It’s Way Cool to Think!
Let’s begin then with the subject of thinking! More often than not it is more fun to talk about thinking than to think. However, we are going to talk about it in order to challenge our thinking process and then apply the information to our subject.We have become a society that does not know how to think! That does not mean we are stupid. For the most part, we just don’t know how to use our minds. We were trained and continue to allow students today to be trained to provide answers that teachers want to hear, or worse yet, in USAmerica we teach to the test! Ever been in a situation like the following?
The Sunday school lesson for the day was about Noah’s Ark, so the preschool teacher in our Kentucky church decided to get her small pupils involved by playing a game in which they identified animals.
“I’m going to describe something to you. Let’s see if you can guess what it is. First: I’m furry with a bushy tail and I like to climb trees.” The children looked at her blankly.

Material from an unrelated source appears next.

Calculated properties

Formula; Space group; Theory; Result
Sr2PbF8; #8; r2SCAN; ΔEf -3.3 eV per atom
La2ScMg5; #139; r2SCAN; "electric field gradient Vzz at La -10.5 ×10²¹ V/m²; EFG asymmetry (La) 0.00; abs(CQ) for La 52.2 MHz; highest ν_NQR(La) 11.2 MHz; electric field gradient Vzz at Sc -0.31 ×10²¹ V/m²; EFG asymmetry (Sc) 0.00"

“I also like to eat nuts, especially acorns.”
No response. This wasn’t going well at all!
“I’m usually brown or gray but sometimes I can be black or red.” Desperate, the teacher turned to a perky four-year-old who was usually good about coming up with the answers.
“Michelle, what do you think?”
Michelle looked hesitantly at her classmates and replied, “Well, I know the answer has to be Jesus—but it sure sounds like a squirrel to me!” (Chicken Soup for the Christian Soul, p. 220)
This is humorous and at the same time tragic! We have used every conceivable way to keep ourselves and others from thinking.
A second-grade class, which had scored well above the average on their state math standardization test, was given the following math problem:
There are 26 sheep and 10 goats on a ship. How old is the captain?Thirty-six was the answer given by ninety percent of the children. How have we created such muddled-up thinking and lack of creativity? We use workbooks with tear out sheets that look for a fact, one answer, and nothing else will work. We program students to think “inside of a box” and nothing “outside the box” will be accepted. (Verschaffel, L.; Greer, B.; de Corte, E.; Making Sense of Word Problems, Educational Studies in Mathematics, Vol. 42, No. 2 (2000), pp. 211–213)
Christian teaching and preaching are often an insult to people’s intelligence. It offers pat answers to complex questions. Christian Educational programs are often an insult to people’s intelligence. We offer pat answers to complex questions. We live in a society of youngers and olders. They don’t want easily dispensed formulas with one-size-fits-all answers. What should the church teach her people? Most likely: how to make moral decisions and not a list of things to do or things not to do. They want to learn the skills to make their own good Christian decisions. They want to learn critical thinking.
Critical thinking can be defined as the ability to investigate the evidence, examine arguments, and construct a rational basis for a belief system. Included in critical thinking is the ability to reason and think about one’s own reasoning processes so that the individual reasoning process can be evaluated as to its effectiveness. We may say that critical thinking is using your cognitive powers to inspect the presuppositions that you hold, review them, and alter them when it is necessary.
Folks want to think. We do not need to teach them what to think. We do need to teach them how to think. The more people are told what to think, the less they rely on their own thinking abilities. Remember the old saying, “use it or lose it.” It’s true! The mind will atrophy without use. It will dry up! It will wither, shrink, and decay without active stimulation and use.
Once while training in a church, I was questioned by one of its newer members about the concept of Trinity. I was trying to explain what for the Western rational mindset, seems to be a really complex thought. While I was walking through some picture examples that hopefully would connect with her thought pattern, her pastor walked by and overheard what we were talking about. He turned to me and said, “Don’t mess her up with all that information. She can’t understand what you are saying anyhow. She will never be able to understand the concept of Trinity. Just leave her alone.” He completely devalued this lady’s ability to think about new information. What a stupid tragedy! Or, better yet: what an uncaring and stupid response by this pastor!
Living into the Story
- How often do you insult someone’s intelligence by offering a pat answer to their question or need?
- How do you feel when someone takes this tactic with you?
- What can you do to change this way of responding?
- When you hear the word critical in critical thinking, how have you defined it?
- How has that definition caused you to not pursue this way of thinking before?